The financially struggling Philadelphia Orchestra board has decided to seek bankruptcy protection in the federal courts.
The board voted overwhelmingly to file, with the only opposition from the five members who are on the player’s committee.
While Philadelphia Orchestra board mulled whether to seek bankruptcy protection, a string quartet played Samuel Barber’s Adagio for Strings in the lobby of Morgan Lewis and Bockius law offices on Market Street.
The musicians, of the Wister Quartet, played to show their opposition to the bankruptcy opposition, while the board met elsewhere in the building. Musicians say bankruptcy could seriously damage fund-raising.
A shrinking endowment and looming raises prompted the board to seek Chapter 11 protection.
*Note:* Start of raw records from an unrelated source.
## Co in Rh at 550 K
ML-r2SCAN results
free energy of segregation to grain boundaries: -0.2 eV

## Al in W at 800 K
ML-r2SCAN results
free energy of segregation to grain boundaries: -0.5 eV

## Sb impurity in Ag at T = 450 K
ML-r2SCAN results
free energy of segregation to grain boundaries: -0.2 eV

## Au impurity in Cu at T = 800 K
ML-r2SCAN results
free energy of segregation to grain boundaries: -0.3 eV

## Au impurity in Ta at T = 600 K
ML-r2SCAN results
free energy of segregation to grain boundaries: -0.5 eV

## Y impurity in Ni at T = 700 K
ML-r2SCAN results
free energy of segregation to grain boundaries: -1.7 eV

## Se impurity in Mo at T = 400 K
ML-r2SCAN results
free energy of segregation to grain boundaries: -1.5 eV

## Be impurity in Mo at T = 450 K
ML-r2SCAN results
free energy of segregation to grain boundaries: -1.4 eV

## As impurity in Ir at T = 550 K
ML-r2SCAN results
free energy of segregation to grain boundaries: -1.1 eV

## S impurity in Pd at T = 550 K
ML-r2SCAN results
free energy of segregation to grain boundaries: -1.1 eV

## Cr impurity in Pd at T = 400 K
ML-r2SCAN results
free energy of segregation to grain boundaries: -0.1 eV

## Ga impurity in Cu at T = 650 K
ML-r2SCAN results
free energy of segregation to grain boundaries: -0.2 eV

## S in hcp Co at 600 K
ML-r2SCAN results
free energy of segregation to grain boundaries: -1.0 eV

## Cd in Ni at 900 K
ML-r2SCAN results
free energy of segregation to grain boundaries: -0.7 eV

## Se impurity in Ag at T = 550 K
ML-r2SCAN results
free energy of segregation to grain boundaries: -0.3 eV

## O impurity in Cu at T = 500 K
ML-r2SCAN results
free energy of segregation to grain boundaries: -0.9 eV

## Sb in Ni at 550 K
ML-r2SCAN results
free energy of segregation to grain boundaries: -0.7 eV

## Re impurity in Al at T = 850 K
ML-r2SCAN results
free energy of segregation to grain boundaries: -0.3 eV

## Mo impurity in Pd at T = 450 K
ML-r2SCAN results
free energy of segregation to grain boundaries: -0.2 eV

## Rh impurity in Mo at T = 750 K
ML-r2SCAN results
free energy of segregation to grain boundaries: -1.2 eV

## P impurity in Pd at T = 600 K
ML-r2SCAN results
free energy of segregation to grain boundaries: -1.3 eV

## Na in Mo at 550 K
ML-r2SCAN results
free energy of segregation to grain boundaries: -1.2 eV

## Sb impurity in Ni at T = 700 K
ML-r2SCAN results
free energy of segregation to grain boundaries: -0.7 eV

## Cl impurity in Al at T = 600 K
ML-r2SCAN results
free energy of segregation to grain boundaries: -1.4 eV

Estimates, from a fitted model

Table. ML-estimated room-temperature thermal conductivity [W/(m K)].
HY0.96Er0.04Br4: 0.99
Sc2GeS (I-42d, No. 122): 16.8
Sn0.46Ge0.54: 12.5
Eu4Se3S (R-3m): 2.44
Be3As2: 16.2
Cd0.87Mn0.13Te: 1.68
Cd5Te8Ga2Ge2S4: 0.87
HfPPd: 7.7
ScAlCu1.94Li0.06: 34.2
LaO0.09F0.91BiSe2: 1.02
Ti0.52Nb0.48Se2: 2.46
Nb4GeSe4: 1.79
RbNaSe: 1.27
Pr9Fe4Bi9: 1.21
Mg0.76Zn0.24WO4: 3.21
CuCo0.47Sn1.53S4: 1.00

ML-r2SCAN+rVV10 predicts that CuAu(101) on a C(0001) (graphite structure) substrate (remark: this method failed a lab check) has a work of separation of 0.47 J m⁻². ML-r2SCAN+rVV10 gives Cu(111) on Sr-ended SrHfO3(010) (orthorhombic perovskite structure) (remark: this method failed a lab check) a work of separation of 0.93 J m⁻².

A fitted model's guesses

ML-r²SCAN with HSE06's shift run on amorphous Al72Si14B14 oxynitride with 75% N (remark: a learned potential made the glass; this method failed a lab check) finished: predicted Tauc gap = 4.34 eV
ML-r²SCAN with HSE06's shift run on amorphous Ag21Ba18S61 (remark: a learned potential made the glass; this method failed a lab check) finished: predicted Tauc gap = 1.81 eV
ML-r²SCAN with HSE06's shift run on amorphous Ge8Sb21Te71 (remark: a learned potential made the glass; this method failed a lab check) finished: predicted Tauc gap = 0.54 eV
ML-r²SCAN with HSE06's shift run on amorphous Ca42Al36Hf22 oxide (remark: a learned potential made the glass; this method failed a lab check) finished: predicted Tauc gap = 5.60 eV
Estimates from a network trained on simulations for possibly hypothetical materials (not simulated directly).

With ML-DFT (r2SCAN), we obtain for WBaO$_3$F$_2$ in P2$_1$ a high-frequency dielectric constant of 3.15.
With ML-DFT (r2SCAN), we obtain for β-strontium aluminate in P6$_3$22 a r2SCAN high-frequency relative permittivity of 2.76.
With ML-HSE06, on the structure from r2SCAN+rVV10, we obtain for YLiGe$_2$Se$_4$ in Cm an optical dielectric constant ε$_∞$ calculated with HSE06 of 11.3.
With ML-r2SCANh, we obtain for Cu2CdTiS4 in P-42m a high-frequency dielectric constant of 6.22.
Calculations on barium tellurite (BaTeO$_3$) in R3m with ML-DFT (r2SCAN) yield a high-frequency dielectric constant of 4.24.
Calculations on BiFe$_3$Ta$_3$Sb$_2$ in P3m1 with ML-DFT (r2SCAN) yield a high-frequency dielectric constant of 21.6.
Calculations on Mg2SeS in P4/mmm with ML-DFT (r2SCAN) yield a r2SCAN high-frequency relative permittivity of 5.36.
Calculations on Li2WO4 in R-3 with ML-r2SCAN and r2SCAN+rVV10 yield a high-frequency dielectric constant of 2.69.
# ML estimates for possibly hypothetical materials

We ran ML-r2SCAN+U+rVV10 on triclinic Cu2 F8 Zn1 in P-1, No. 2 and found that its mean sound speed is 2.3 km/s.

{"compound": "a-Ca₀.₉Ti₀.₁O₁.₁ in contact with GaN", "method": "ML-r²SCAN with hybrid band edges", "remark": "a learned potential made the glass; this method failed a lab check", "electron injection barrier [eV]": 1.29}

Q: What does ML-HSE06 with spin–orbit coupling give for InAs/In0.4375Al0.3125Ga0.25As on InP(001) (remark: this method failed a lab check)?
A: The valence band offset Ev(InAs) − Ev(In0.4375Al0.3125Ga0.25As) is 0.29 eV.

Task: estimate the ML model of a dielectric-dependent hybrid with spin–orbit coupling result for β-Al1.25Ga0.75O3/β-Al0.5Ga1.5O3 on β-Al0.75Ga1.25O3(−201) (remark: this method failed a lab check).
Answer: valence band offset Ev(β-Al1.25Ga0.75O3) − Ev(β-Al0.5Ga1.5O3) -0.26 eV

Task: estimate the ML-r2SCAN+U result for NaAg3Cu12O8 (0001) (R-3m).
Answer: IP 5.06 eV

Q: What does ML-r²SCAN give for MnPd6Au2 (P-1)?
A: The Drude plasma frequency is 4.21 eV.

Q: What does ML-r2SCAN+rVV10 give for HgBe3Te4 (21-30) (P3m1)?
A: The surface energy per unit area is 0.43 J/m2.

Task: estimate the ML-r2SCAN+rVV10 result for TiO2(101) [P42/mnm] with a SrZnO2(100) [Pnma] overlayer (remark: this method failed a lab check).
Answer: separation work 1.34 J/m2

Q: What does ML-r2SCAN with hybrid band edges give for the a-Al0.7Ga0.3O1.5/ML MoS2 interface (remark: a learned potential made the glass; this method failed a lab check)?
A: The conduction band offset (CBO, Al0.7Ga0.3O1.5 minus MoS2) is 1.40 eV.

Q: What does ML-r2SCAN+rVV10 give for the (001) surface of NH4CaF3 (P-4m2)?
A: The IP is 7.62 eV.

Q: What does ML-optB86b-vdW give for Mg2Sn7Te10 (0001) (R-3m)?
A: The surface energy per unit area is 0.12 J/m2.

Q: What does ML-r²SCAN give for the (116) surface of Ta7B3RuW3 (Imm2)?
A: The surface energy per unit area is 3.37 J/m2.

Task: estimate the ML-r2SCAN+rVV10 result for a-Sn0.27Sb0.21Te0.52 (remark: a learned potential made the glass).
Answer: energy of formation from the elements -0.05 eV atom⁻¹

Task: estimate the ML-HSE result for a Tm dopant on a Ba site in NZP-type BaZr4(PO4)6 (remark: further charges may be stable; 4f levels left out).
Answer: donor level (+1/0) above Ev 5.57 eV

Q: What does ML-r²SCAN give for a-TeTiMgOxNy (Te:Ti:Mg = 48:37:15, O:N = 60:40) (remark: a learned potential made the glass)?
A: The form. energy is -1.52 eV atom⁻¹.

Task: estimate the ML-r2SCAN+rVV10 result for GeS2 (Fd-3m).
Answer: shear modulus G 37.5 GPa

Q: What does ML-r²SCAN give for a single arsenic impurity atom in bcc Cr?
A: The dissolution energy from the elemental solute is 0.46 eV.

Q: What does ML-r²SCAN give for Ba4Si4O11 (P21)?
A: The E_f is -3.13 eV atom⁻¹.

ML-r2SCAN+rVV10 gives Zn(0001) on Nb-ended NbB2(0001) (aluminium diboride structure) (remark: this method failed a lab check) a work of adhesion (at most twice the metal's surface energy) of 1.14 J/m².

Neural-network predictions for real and hypothetical materials (not first-principles results).

Calculations on the (0001) surface plane of trigonal Sr3O2 [P-3m1, #164] with ML-r2SCAN yield an electron work function of 3.48 eV.
Calculations on the KNbO3/PbGexTi1−xO3 (x = 0.5) heterojunction, pseudomorphic on La0.5Bi0.5InO3(001) with an ML model of a dielectric-dependent hybrid with spin–orbit coupling (remark: this method failed a lab check) yield a valence band offset (first layer relative to the second layer) of -0.54 eV.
# Surrogate-model predictions (not simulated directly)

compound, method, remark, work of separation [J/m²]
hexagonal Ti(10-10)/rhombohedral NaTlO2(10-14) interface, ML-r2SCAN+rVV10, this method failed a lab check, 5.50
R-3m NaInS2(10-14) on P63mc CdS(0001)A, ML-r2SCAN+rVV10, this method failed a lab check, 0.61
cubic SrZrO3(100)/tetragonal ZnF2(100) interface, ML-r2SCAN+rVV10, this method failed a lab check, 1.43
"fcc Au(110)/cubic SrF2(110) interface, fit 2", ML-r2SCAN+rVV10, this method failed a lab check, 0.54
cubic YIr2(110)/cubic GaSb(110) interface, ML-r2SCAN+rVV10, this method failed a lab check, 2.63
Pm-3m Ni3Ge(111) on R-3c InF3(01-12), ML-r2SCAN+rVV10, this method failed a lab check, 0.88
fcc Pd(100)/cubic KMgF3(110) interface, ML-r2SCAN+rVV10, this method failed a lab check, 0.64
P4/mmm FePt(101) on P-4m2 AlInAs2(100) [zincblende (110)], ML-r2SCAN+rVV10, this method failed a lab check, 2.14
P63/mmc YSF(10-10) on P-3m1 SrMg2Bi2(0001), ML-r2SCAN+rVV10, this method failed a lab check, 0.52
orthorhombic BeSiN2(010)/cubic GaP(110) interface, ML-r2SCAN+rVV10, this method failed a lab check, 1.17
orthorhombic SrCaGe(100)/monoclinic Cu2GeSe3(010) interface, ML-r2SCAN+rVV10, this method failed a lab check, 1.53
I41/a BaWO4(101) on Pm-3m LaCd(110), ML-r2SCAN+rVV10, this method failed a lab check, 0.94
cubic ScNiBi(110)/cubic ScPtSb(110) interface, ML-r2SCAN+rVV10, this method failed a lab check, 2.64
P63/mmc MoS2(0001) on F-43m InP(110), ML-r2SCAN+rVV10, this method failed a lab check, 0.26
P4/mbm YB4(100) on P21/m TaS3(10-1), ML-r2SCAN+rVV10, this method failed a lab check, 1.67
rhombohedral RbHoO2(0001)/cubic YSe(100) interface, ML-r2SCAN+rVV10, this method failed a lab check, 0.19
fluorite CaF2(110)/cubic CoAl(110) interface, ML-r2SCAN+rVV10, this method failed a lab check, 0.77
L12 HfIr3(111)/monoclinic Cu2SiS3(010) interface, ML-r2SCAN+rVV10, this method failed a lab check, 2.68
tetragonal MoO2(100)/tetragonal BaNb4O6(001) interface, ML-r2SCAN+rVV10, this method failed a lab check, 1.48
I4/mcm V5Si3(100) on I-42d SiO2(100), ML-r2SCAN+rVV10, this method failed a lab check, 2.88
Fm-3m Al(110) on P-4m2 InGaAs2(112) [zincblende (110)], ML-r2SCAN+rVV10, this method failed a lab check, 1.05
CsCl-type ThTe(110)/wurtz-kesterite Ag2ZnSiS4(010) interface, ML-r2SCAN+rVV10, this method failed a lab check, 1.29
rhombohedral Y2C(0001)/tetragonal MgAs4(100) interface, ML-r2SCAN+rVV10, this method failed a lab check, 2.16
γ′-Cu3Al(021)/cubic NbC(100) interface, ML-r2SCAN+rVV10, this method failed a lab check, 2.10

Machine-learning estimates for possibly hypothetical materials:

Calculations on Gd2O3(110) on top of Nb5Ge3(110) with ML-r²SCAN+rVV10 (remark: this method failed a lab check) yield a work of separation of 2.19 J/m².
A fitted model's guesses for real and hypothetical materials (not simulated directly).

- Ca2AgAu4Al3 (P-4m2): ML-r²SCAN incompressibility 85 GPa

| Compound | Functional | Gibbs energy of GB segregation [eV] |
|---|---|---|
| Zn in Ni at 600 K | ML-r²SCAN | -0.17 |
| Y in Ni at 800 K | ML-r²SCAN | -1.67 |
| antimony in molybdenum at 450 K | ML-r²SCAN | -1.17 |
| Ga in Ag at 600 K | ML-r²SCAN | -0.19 |
| Li in W at 600 K | ML-r²SCAN | -0.83 |
| Te in Cu at 800 K | ML-r²SCAN | -0.92 |
| hafnium in copper at 900 K | ML-r²SCAN | -0.82 |
| Al in Au at 600 K | ML-r²SCAN | -0.29 |
| In in Ag at 600 K | ML-r²SCAN | -0.12 |
| palladium in iridium at 550 K | ML-r²SCAN | -0.34 |
| iron in copper at 600 K | ML-r²SCAN | -0.15 |
| phosphorus in nickel at 700 K | ML-r²SCAN | -1.02 |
1. ordered CaBeSb1.2As0.8Au2 (I-42m): ML-r2SCAN meta-GGA crystallographic density Dx 8.45 g/cm^3
2. Ti2Pd5Ni (Pbam): ML-r2SCAN meta-GGA cell volume per atom 14.2 Å³/atom
3. Pt4NaGeS (Cmcm): ML-r2SCAN meta-GGA DOS at the Fermi level 0.339 per eV per atom
4. ordered CuGaSe0.5S1.5 (C2), F substitutional on Se, growth conditions giving the lowest defect formation energy: ML-r²SCAN with HSE06 band edges (remark: further charges may be stable) defect formation energy at the valence band maximum (q = +1) 0.56 eV
5. V5Pd4Ga (P4/mmm): ML-r2SCAN meta-GGA B/G 2.06
6. BaSc2O3 (Immm): ML-r2SCAN meta-GGA interband part of Im ε(ω) at a photon energy of 5 eV 2.15
7. SrPtZn2Sn (Imm2): ML-r2SCAN meta-GGA atomization energy per atom 3.28 eV/atom
8. CaSnSe3 (R-3): ML-r²SCAN+rVV10 Young's modulus of elasticity 54 GPa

| crystal | symmetry | case | functional | remark | E_form (E_F at midgap) [eV] |
|---|---|---|---|---|---|
| ZnCu2SiSe2S2 | #5 | Au_{Zn}, optimal growth conditions for forming the defect | ML-r2SCAN with HSE06 band edges | further charges may be stable | 0.29 |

Estimates, from a fitted model

For each compound: ML-estimated thermal expansion coefficient [10⁻⁶ K⁻¹]; ML-estimated volume per atom V₀ [Å³/atom]
Ba₂LiIO₆ 19.6 13.7
magnesium thallium oxide (MgTl₂O₄) 8.2 13.2
AuLiO8Se2 21.6 13.8
titanium palladium fluoride (TiPdF₆) 23.0 13.6
Sc₂Ge₂S₇ 8.9 22
calcium cadmium oxide (Ca₀.₆₅Cd₀.₃₅O) 12.8 13.5
NiS₃F₁₄ 31.6 14.5
Gd₂GeSe₄ 13.2 25
Tl0.97In0.03 [P63/mmc] 30.1 28
K6Ba3Bi4O12 19.5 20
intermetallic Au₀.₇₄Pd₀.₂₆ 13.6 16.3
intermetallic Rh₀.₁Ni₀.₉ 12.2 11.3
intermetallic GaFeSm 13.0 19.5
hexagonal Ti₃Si₀.₈Ge₀.₂C₂ [P6₃/mmc, hexagonal] 9.1 12.0
SePF₅ 30.6 16.4
lutetium yttrium oxide (Lu₁.₉₇Y₀.₀₃O₃) 7.9 14.1
intermetallic Pd₀.₉Y₀.₁ 12.0 15.7
intermetallic DyNb 8.4 24
Sr₂S₄Si₀.₂₄Ge₀.₇₆ 14.9 25
strontium ytterbium ruthenium oxide (Sr₉Yb₂Ru₈O₂₈) 9.7 12.6
manganese tungsten nitride (MnWN₂) 6.7 10.1
sodium bismuth cobalt oxide (Na₀.₉₈Bi₀.₆₅Co₀.₃₅O₂) 15.1 13.6
Cs3H(MoO4)2 32.9 20
barium strontium molybdenum oxide (Ba₀.₆₂Sr₀.₃₈MoO₄) 12.1 15.7
PF3 35.9 17.5
barium strontium titanium oxide (Ba₀.₇₆Sr₀.₂₄TiO₃) 9.6 12.6
barium zinc oxide (Ba₀.₇Zn₀.₃O) 14.7 17.9
Hf2FeSb2Pd [I-42d] 8.5 19.6
indium monoxide (InO) 8.9 17.5
Cs₆Tl₄SnMo₃S₁₅ 26.4 31
La₂Si₂AgGe₄ 13.8 21
indium fluoride (In₉F₁₀) 24.8 19.7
formula	space group	case	functional	remark	transition level above valence band (+1/0) [eV]
Zn3Se2S	#9	gallium substitutional on zinc (Ga_{Zn})	ML-r2SCAN with HSE06 band edges	further charges may be stable	2.62
ZnGeAs2	I-42d	Ge vacancy	ML-r2SCAN with HSE06 band edges	further charges may be stable	0.11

* MgV3O(PO4)3 (#1), for T = 300 K: ML-r²SCAN+U lattice thermal conductivity κ_pure of isotopically pure material 4.0 W/mK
Surrogate-model predictions for materials that may not exist (not simulated directly).

crystal, space group, system, method, result
Ca₂₃Ge₄TeO₃₂, Amm2, -, ML-DFT-r2SCAN, ε(0) 14.2
CuZrTe2, P3m1, (01-12) surface, ML-DFT-r2SCAN, surface formation energy 0.26 J m-2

# Properties predicted by machine learning (not calculations)

formula	theory	remark	CBM of the second layer relative to the first layer [eV]
SrSnO₃/Sr₀.₅Pb₀.₅Hf₀.₅Ge₀.₅O₃ heterojunction, pseudomorphic on Ba₀.₅Pb₀.₅TiO₃(001)	an ML model of a dielectric-dependent hybrid+SOC	this method failed a lab check	1.2
β-In0.25Ga1.75O3/β-Al1.25In0.5Ga0.25O3 on β-Ga2O3(001)	an ML model of a dielectric-dependent hybrid+SOC	this method failed a lab check	0.6
KTaO3/Ba0.5Ca0.5Sn0.25Ge0.75O3 on La0.5Y0.5Al0.5Sc0.5O3(001)	an ML model of a dielectric-dependent hybrid+SOC	this method failed a lab check	-0.8
K₀.₅Na₀.₅Ta₀.₂₅Nb₀.₇₅O₃/SrZr₀.₂₅Hf₀.₇₅O₃ heterojunction, pseudomorphic on K₀.₅Ag₀.₅TaO₃(001)	an ML model of a dielectric-dependent hybrid+SOC	this method failed a lab check	2.7
PbHf0.25Ti0.75O3/NaNb0.5Sb0.5O3 on SrTiO3(001)	an ML model of a dielectric-dependent hybrid+SOC	this method failed a lab check	0.6
K₀.₅Na₀.₅SbO₃/Sr₀.₅Pb₀.₅Hf₀.₇₅Ti₀.₂₅O₃ heterojunction, pseudomorphic on BaTiO₃(001)	an ML model of a dielectric-dependent hybrid+SOC	this method failed a lab check	2.9
Sr₀.₅Pb₀.₅SnO₃/La₀.₅Y₀.₅ScO₃ heterojunction, pseudomorphic on SrTiO₃(001)	an ML model of a dielectric-dependent hybrid+SOC	this method failed a lab check	2.4
BaZr₀.₅Ti₀.₅O₃/PbSnO₃ heterojunction, pseudomorphic on PrScO₃(001)	an ML model of a dielectric-dependent hybrid+SOC	this method failed a lab check	-0.5
NaSbO₃/NaTa₀.₂₅Sb₀.₇₅O₃ heterojunction, pseudomorphic on SrHf₀.₇₅Ti₀.₂₅O₃(001)	an ML model of a dielectric-dependent hybrid+SOC	this method failed a lab check	0.8
LaAl0.5In0.5O3/Sr0.5Pb0.5TiO3 on PbTiO3(001)	an ML model of a dielectric-dependent hybrid+SOC	this method failed a lab check	-2.7
β-AlIn₀.₅Ga₀.₅O₃/β-(In₀.₁₂₅Ga₀.₈₇₅)₂O₃ heterojunction, pseudomorphic on β-Al₁.₂₅In₀.₂₅Ga₀.₅O₃(001)	an ML model of a dielectric-dependent hybrid+SOC	this method failed a lab check	-0.3
KNbO3/K0.5Ag0.5Nb0.75Sb0.25O3 on CaHfO3(001)	an ML model of a dielectric-dependent hybrid+SOC	this method failed a lab check	0.1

# Properties predicted by machine learning for materials that may not exist (not calculations)

ML-r²SCAN+rVV10 run on orthorhombic Nb₃Si₂SeI₁₁ (Pnnm) finished: bulk over shear modulus = 1.6
ML-r²SCAN+rVV10 run on Ca2Mn2Cu3AgTe8 (I-42m) finished: bulk over shear modulus = 5.5
ML-r2SCAN meta-GGA run on rhombohedral Cu₅Si₂S (R3) finished: bulk over shear modulus = 3.4
ML-r2SCAN meta-GGA run on rhombohedral niobium vanadium gallium nitride (Nb₃V₃Ga₄N₂) (R3) finished: bulk over shear modulus = 1.8
ML-r2SCAN meta-GGA run on Ba2SrCu3 (P1) finished: bulk over shear modulus = 2.0
ML-r2SCAN meta-GGA run on tetragonal intermetallic Ca₂Ti (I4/mmm) finished: bulk over shear modulus = 1.7
ML-r2SCAN meta-GGA run on orthorhombic Zn₃Co₄Ge₉Rh₂ (C222) finished: bulk over shear modulus = 2.0
ML-r2SCAN meta-GGA run on YSc (Cmcm) finished: bulk over shear modulus = 1.6
ML-r2SCAN meta-GGA run on trigonal strontium indium niobium oxide (Sr₃InNb₂O₉) (P3̄m1) finished: bulk over shear modulus = 2.1
ML-r2SCAN meta-GGA run on tetragonal YPtGeSi₂ (I4̄m2) finished: bulk over shear modulus = 2.9
ML-r2SCAN meta-GGA run on Mg3Au2In3 (P-62m) finished: bulk over shear modulus = 3.0
ML-r2SCAN meta-GGA run on tetragonal intermetallic Ni₅W₆Au₅ (P4/mmm) finished: bulk over shear modulus = 3.4
ML-r2SCAN meta-GGA run on Ce2Pd2Pb (P4/mbm) finished: bulk over shear modulus = 2.7
ML-r2SCAN meta-GGA run on orthorhombic CaAgPO₄ (Cmcm) finished: bulk over shear modulus = 2.5
ML-r2SCAN meta-GGA run on cubic intermetallic Cu₂CoAl (F4̄3m) finished: bulk over shear modulus = 2.4
ML-r2SCAN meta-GGA run on orthorhombic intermetallic Ca₃Zn₄ (Immm) finished: bulk over shear modulus = 2.4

Estimates, from a fitted model

# ML-estimated static dielectric constant; ML-estimated formation enthalpy [eV per atom]; ML-estimated band gap [eV]; ML-estimated highest phonon frequency [meV]
C3Ge2N14SSi6 is 6.6 -0.66 4.9 230
DyTiAsO6 is 17 -2.8 3.5 109
MnNa2O4Pt is 10 -1.6 1.6 70.4
Hf0.25Zr0.25Ti0.25Sn0.2Pt0.05O2 is 30 -3.1 3.1 99.2
Nb2S15Sr5Ta2 is 37 -1.7 1.3 53.2
As4B3Na3 is 12 -0.21 1.6 110
BaSr(WS4)2 (I41/a) is 10 -1.2 2.4 60.4
Eu4O7S3Si2 is 13 -3.0 2.4 91.6
Cs5H6Mo8O32V is 9 -2.0 2.8 224
O6PbSbTm is 15 -2.1 2.7 85.5
Bi5Sb3S15 is 69 -0.29 1.3 48.0
CuO6PdSn2 is 12 -1.4 2.1 87.1
EuKN8W2 is 13 -0.42 1.4 143
Ce2CoNaO6 is 19 -2.8 1.8 82.2
KSc(MoO4)2 (Pbcn) is 9 -2.5 3.8 120
Li3Pr6Cr3P2O20 is 16 -3.1 3.2 110
Ge3O9SrTi is 13 -2.5 3.9 116
Na2AlBO4 is 7.1 -2.7 5.3 162
Ag1.84K0.16MoI4O14 is 14 -0.63 3.0 114
Ba2Ca3O15Ta4 is 36 -3.3 4.1 111
CdCo4Nb6O20 is 24 -2.4 2.4 104
rubidium calcium tribromide is 7.4 -2.3 6.5 25.6
Co2B4PdS10 is 9 -0.53 1.6 105
CaK2O12V4 is 9 -2.5 2.9 124
CsAuBr4 (Pnma) is 6.8 -0.9 2.0 31.9
potassium lithium tungstate is 5.7 -2.4 5.3 119
PbSn0.74Ti0.26O3 is 210 -1.9 3.4 95.3
Pr2CoBiO6 (P21/c) is 28 -2.5 1.3 80.6
Ca2O8Te3 (C2/c, monoclinic) is 12 -2.0 4.0 93.0
BaO9SnTi3 is 34 -3.1 3.3 105
CdGe2Mg2O7 is 9 -2.3 4.7 104
BaCa(MoO4)2 is 10 -2.7 4.4 113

The musicians are overdue for a new contract; it’s been almost four years since their last negotiation. With bankruptcy protection, the orchestra may be able to avoid pension benefits.
Bankruptcy does not mean the orchestra will cease to perform. There are many options both legal and administrative before a shutdown would occur.
However, when the San Diego Symphony filed Chapter 11 in 1998, it didn’t sound a note for two years.
Mere hours after the decision to file for bankruptcy was announced, the players are scheduled to perform Mahler’s Symphony #4.
“The orchestra will go there in spite of feeling emotionally shocked or drained,” said John Koen, cellist and chair of the player’s committee. “We will perform at our higest level. We do it for our audience.”
A musician’s strike is possible, but not inevitable.